Tom Kirschenmann, wildlife director reported that resident and nonresident licenses combined were up by almost $500,000 more than last year, with more than 2,500 more licenses sold. Resident hunting licenses are up slightly this year, particularly for combination and small game licenses. Last year, the department sold 41,392 combination licenses to residents, while sales in 2021 were at 42,629. Small game licenses were also up, from 1,586 last year to 1,754 in 2021. However, he said, for some reason overall annual fishing licenses for residents has been down to 46,579 this year, from 58,739 last year.

Kirschenmann said the agency is working with its marketing department to try and target more resident anglers, to encourage them to get out on the water.

“We are doing some very pointed outreach efforts and marketing,” he said.

On the non-resident side, Kirschenmann said the department has seen an influx in small game hunting and fishing this year. Last year, the agency sold 2,951 small game licenses to non-residents, while this year that number jumped to 5,709, which is well over the agency’s three-year average of 2,660. Annual fishing licenses also saw an increase, from 22,228 last year to 25,349 this year.  

“(This is) in response to the fact that South Dakota is open and our fishing is fantastic,” Kirschenmann said. “There are a lot of good fishing opportunities in the northeast part of the state.
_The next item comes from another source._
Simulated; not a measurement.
{"formula": "BaAg2Te2", "space_group": "Pnma", "property": "surface energy and band edges", "of": {"face": "(2 1 0)", "termination": "Te, with Te at 0.31 Å and Ba at 0.43 Å beneath it as cut"}, "method": {"name": "r²SCAN+rVV10 on a slab, with HSE06 for the band edges that are marked so", "program": "our DFT code", "known_error": "In our tests on ten faces, ionisation energies were on average 0.4 eV off in HSE06 and 0.8 in r²SCAN, and up to 1.1 and 1.7 too low (MgO), and seven faces' affinities 0.3 and 0.4 eV off on average, and up to 0.9 and 1.2; the surface energy is untested."}, "notes": ["The slab is bare and stoichiometric. A learned potential (PET-OMat) chose its cut and starting positions, from which r²SCAN+rVV10 relaxed it, with its middle held. A reconstruction may have been missed.", "The remaining notes are on the crystal's structure and ground state.", "r²SCAN+rVV10 puts Cu's and Ag's filled d levels too high, so such a compound's gap is typically 0.6 to 1.1 eV too narrow, and can close.", "With spin–orbit coupling a gap in r²SCAN+rVV10 is usually too narrow, so it needn't be nearer the real one than the gap without."], "caution": "The crystal's structure or ground state is in some doubt; see the notes after the results.", "values": {"surface_energy_J_per_m2": 0.57, "ionisation_energy_eV": 4.6, "electron_affinity_eV": 3.5, "ionisation_energy_hse06_eV": 4.81, "electron_affinity_hse06_eV": 3.34, "gap_at_face_eV": 1.1, "tensile_surface_stress_averaged_over_directions_N_per_m": 0.1, "outer_atoms_move_out_from_slab_middle_A": {"Te": 0.29}}, "structure": {"cell": {"a": 10.908, "b": 4.602, "c": 11.824}, "sites": [["Ag", "4c", 0.0566, 0.25, 0.0816], ["Ag", "4c", 0.0574, 0.25, 0.5475], ["Ba", "4c", 0.2543, 0.25, 0.8066], ["Te", "4c", 0.3149, 0.25, 0.5196], ["Te", "4c", 0.4794, 0.25, 0.1886]], "relaxed_in": "r²SCAN+rVV10", "starting_structure": "a calculated one from the Materials Project", "slab": {"atoms": 100, "thickness_A": 17.6, "surface_cell": {"a": 11.82, "b": 14.27, "gamma": 90.0}}}, "ground_state": {"method": "r²SCAN+rVV10", "program": "our DFT code", "energy_above_hull_meV_per_atom": 0, "magnetic_order": "none"}, "notes_on_the_results": {"notes": ["The cut breaks 7.1 Ag–Te (2.79 to 2.90 Å) and 7.1 Ba–Te (3.49 to 3.71 Å) bonds per nm², besides 2.4 Ag–Ag (2.85 to 3.25 Å) contacts, for the two new faces together.", "The values leave out spin–orbit coupling, which takes the crystal's gap from 1.10 to 0.98 eV, and can move both band edges.", "Another cut of this face gives 0.55 J/m².", "The remaining notes are on the crystal's structure and ground state.", "An estimate puts this formula's other structure higher. It rests on a stored DFT result in VASP's r²SCAN+rVV10, shifted by a fit to the scale of our DFT code's r²SCAN+rVV10. Only the shift depends on a structure that a learned potential relaxed.", "The ground state's band edges weren't searched for again with spin–orbit coupling, so its gap with that may be too wide."]}, "run_times": {"this_property": ["The learned potential PET-OMat, first guess at the structure, which DFT may not use (20 atoms): 9 s on 4 vCPUs (Intel Xeon).", "The learned potential PET-OMat, screening and relaxations of candidate slabs, 3 runs (at most 128 atoms): from 51 s (1 face) to 12 min (14 faces) on 16 vCPUs (AMD EPYC), summing to 14 min.", "Our DFT code, r²SCAN+rVV10 relaxation in a fixed cell, 10 runs (cell with vacuum): from 21 s (20 atoms, 8 k-points, 5 steps) to 2.8 min (100 atoms, 4 k-points, 7 steps) on 16 vCPUs, summing to 9.8 min.", "Our DFT code, r²SCAN+rVV10 single point (60 atoms, 4 k-points, cell with vacuum): 7 s on one H100 GPU.", "Our DFT code, r²SCAN+rVV10 single point, 8 runs (20 atoms): from 15 s (6 k-points, cell with vacuum) to 55 s (28 k-points) on 4 vCPUs, summing to 4.0 min.", "Our DFT code, r²SCAN+rVV10 single point, 10 runs: from 7 s (20 atoms, 63 k-points) to 75 s (100 atoms, 4 k-points, cell with vacuum) on 16 vCPUs, summing to 5.7 min.", "Our DFT code, r²SCAN+rVV10 single point with band energies, 5 runs (cell with vacuum): from 44 s (40 atoms, 21 k-points, bands at 18 k-points) to 5.3 min (100 atoms, 4 k-points, bands at 12 k-points) on 16 vCPUs, summing to 12 min.", "Our DFT code, r²SCAN+rVV10 single point with band energies, 2 runs (20 atoms, bands at 1 k-point): 17 s (12 k-points) and 23 s (32 k-points) on 4 vCPUs (AMD EPYC).", "Our DFT code, HSE06 single point (20 atoms, 32 k-points): 24 s on 32 vCPUs (AMD EPYC).", "Our DFT code, HSE06 single point, 5 runs (cell with vacuum): from 48 s (20 atoms, 6 k-points) to 3.3 min (60 atoms, 2 k-points) on 16 vCPUs, summing to 9.0 min.", "Together these used 14 vCPU-hours and 7 s of an H100.", "These runs were for 5 cuts of its faces together."]}}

Overall, things are looking very good right now.”

The summer tourism season has also been very busy, officials say, as visitors take advantage of South Dakota’s continued “open” status. Al Nedved, assistant park director reported that the state is up by 11% in year to date camping numbers, and visitors to Custer State Park have been right on par with last season, which was a banner year. The seven-day pass for the state park is up by 83% from last year, with motorcycle passes up by 59%.  

“Custer State Park is really experiencing a lot of increased use for people who just want to get out on the water and out on the trail,” he said. “The Custer State Park daily permits are indicative of what’s going on. There are droves of people coming in. They’re having a huge year.”